I was at Logan Airport the other day buying lunch before my flight. In a rare occurrence, I used cash. The guy behind the counter - who was new and unfamiliar with how to operate his cash register - became flustered when trying to give me change and asked his manager for help. She came over and (clearly irritated) asked him to step aside so she could just do it herself. My inner leadership obsessive sounded a massive alarm - it was all I could do not to say something to her. How is he going to learn if you just take over?

Thankfully, I checked myself. But this experience reminded me of something I see a lot of really smart, well-intentioned people struggle with: developing a high-functioning team. There are two, polar-opposite problems:  

1. You think no one can do things as effectively or as quickly as you.
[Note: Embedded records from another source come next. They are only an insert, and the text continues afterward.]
# Properties predicted by machine learning for real and hypothetical materials (not first-principles results)

| compound | symmetry | case | theory | remark | result |
|---|---|---|---|---|---|
| Cs8BaSr3Th4S16 | P2/m, #10 | at 300 K | ML-r2SCAN+rVV10 | - | isotopically pure lattice thermal conductivity 1.61 W/(m·K) |
| Mn4Ni7Ge6 | Im-3m, #229 | (100) surface plane | ML-BEEF-vdW, on RPBE's structures | - | E_ads of OH (BEEF-vdW) -0.82 eV |
| C7H13EuN2O12 | P-1, #2 | - | ML-HSE | - | estimated energy gap 3.10 eV |
| orthorhombic NiSi(011)/trigonal CaCd2P2(0001) interface | - | - | ML-r2SCAN+rVV10 with HSE06 band edges | this method failed a lab check | φBn 0.81 eV |
| amorphous InGaAlZnOx (In:Ga:Al:Zn = 65:16:12:7) | - | - | ML-r2SCAN+rVV10 | a learned potential made the glass | mass density (ρ) 6.19 g/cm3 |
| Lu3C2Sb | P63/mmc, #194 | (10-12) surface plane | ML-r²SCAN | - | electron work function 3.32 eV |
| SrHfxSn1−xO3 (x = 0.75)/KNbO3 heterojunction on LaSc0.5In0.5O3(001) | - | - | an ML model of a dielectric-dependent hybrid + spin-orbit coupling | this method failed a lab check | hole barrier from SrHf0.75Sn0.25O3 into KNbO3 -0.70 eV |
| amorphous SiBN (atomic ratio Si:B:N = 85:9:6, 2.330 g/cm3) | - | - | ML-r²SCAN | a learned potential made the glass | static dielectric constant 18.0 |
| BaSb on amorphous Al2O3 | - | - | ML-r²SCAN | a learned potential made the glass | unrelaxed W_sep 1.37 J/m² |
| CdSnGe2Te4 | P4/mmm, #123 | - | ML-r2SCAN+rVV10 | - | bulk modulus 53 GPa |
| HfAu4Al2 | R-3m, #166 | (01-15) surface plane | ML-RPBE | - | RPBE-calculated hydrogen adsorption energy ΔE_H* -0.11 eV |
| BeGe2Si3As2 | P-4m2 | Ge on Si's site | ML-HSE | further charges may be stable | ε(0/−1) − Ev 1.31 eV |
| TaNi6Al | P4/mmm, #123 | - | ML-r²SCAN | - | plasma frequency 2.16 eV |
| RbBaPO4 (rubidium barium orthophosphate) | Pnma, #62 | (001) surface plane, from the bulk band edges | ML-r²SCAN | - | E_vac − E_VBM 4.54 eV |
| NiPt2In6 | I4/mmm, #139 | - | ML-r²SCAN | - | formation enthalpy -0.44 eV per atom |
| TiAl on β-Ga2O3(-201) | - | - | ML-r2SCAN with HSE06 band edges | this method failed a lab check | φBn -0.36 eV |
| In0.75Al0.1875Ga0.0625As0.75Sb0.25/In0.5625Al0.4375As0.4375Sb0.5625 heterojunction on InP(110) | - | - | ML-HSE06 + spin-orbit coupling | this method failed a lab check | hole barrier from In0.75Al0.1875Ga0.0625As0.75Sb0.25 into In0.5625Al0.4375As0.4375Sb0.5625 -0.15 eV |
| Rb2PbGeF6 | P1, #1 | - | ML-r²SCAN | - | mh* 0.92 m_0 |
| Sc6RhSb2 | P-62m, #189 | - | ML-r²SCAN | - | formation enthalpy -0.84 eV per atom |
| Cu2PuCl8 | P-1, #2 | - | ML-r2SCAN+U | without LO-TO splitting | highest phonon wavenumber at q = 0 (without LO–TO splitting) 339 cm⁻¹ |
| amorphous hafnium silicon tantalum oxide (Si/(Hf+Si+Ta) = 0.06, Ta/(Hf+Si+Ta) = 0.04) | - | - | ML-r2SCAN+rVV10 | a learned potential made the glass | mass density (ρ) 9.05 g/cm3 |
| Ga7AlAs8 | F-43m | Li on Al's site | an ML model of the study of a defect (r2SCAN, against HSE06's band edges) | further charges may be stable | defect formation energy (DFE) with EF at the center of the band gap, under defect-favoring growth conditions 0.95 eV |
| 1L-α-In2Se3 (tetrahedral In down) in contact with Ti3C2Cl2 | - | - | ML-r2SCAN+rVV10 with HSE06 band edges | this method failed a lab check | φBn 0.59 eV |
| Cs5CoS4 | Cmc21 | - | ML-r2SCAN+rVV10 | - | shear modulus 7.0 GPa |
| Sr3Ru2O7 (SRO327) | I4/mmm, #139 | (001) surface plane | an ML model of the study of adsorption in HSE06+D4 (starting from r2SCAN's structures) | - | HSE06-D4 adsorption energy of OH 0.71 eV |
| Pd2Ge in contact with 6H-SiC(000-1) | - | - | ML-r²SCAN | - | γ_int 1.54 J/m² |
| La2Ta2NbB2O2 | C2/m, #12 | - | ML-r²SCAN | - | intrinsic resistivity at 300 K 47 uOhm cm |
| Mg6NiRh2 | P42/mnm | (111) surface | ML-RPBE | - | RPBE-calculated hydrogen adsorption energy ΔE_H* -0.55 eV |
| amorphous BSiNaOx (B:Si:Na = 47:33:20) | - | - | ML-r2SCAN+rVV10 | a learned potential made the glass | elastic modulus 39.5 GPa |
| amorphous HfYZrOx (Hf:Y:Zr = 73:21:6) | - | - | ML-r2SCAN+rVV10 | a learned potential made the glass | elastic modulus 142 GPa |
| Y2Ir2O7 | Fd-3m | (111) surface | an ML model of the study of adsorption in HSE06 (starting from r2SCAN+rVV10's structures) | - | DFT-HSE06 adsorption energy of atomic oxygen 1.10 eV |
| body-centered cubic molybdenum | - | Mo vacancy migration, path: the easiest | ML-r2SCAN on a learned potential's paths | - | diffusion energy barrier 1.42 eV |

Lots of managers get to where they are because they're good at doing things. But being a manager means you need to help others become good at things. You spend less of your time executing and more of your time teaching and supporting. Some very smart people who've been top performers struggle to make this transition because it's just easier to do things themselves.

That focus on executing means the manager can't extract themselves from the process when they hire someone else, which creates a bottleneck to productivity and a system that doesn't scale. Not being able to delegate creates a huge mess long-term.

2. You're so good at developing your team that you put yourself out of a job.

I'm always pleased when my directs reach this point. It means they've truly done what leaders are supposed to do. But that creates a bit of a career crisis. They wonder what's next and whether they've actually made themselves obsolete by hiring so well. They feel like their team doesn't need them anymore. But they do.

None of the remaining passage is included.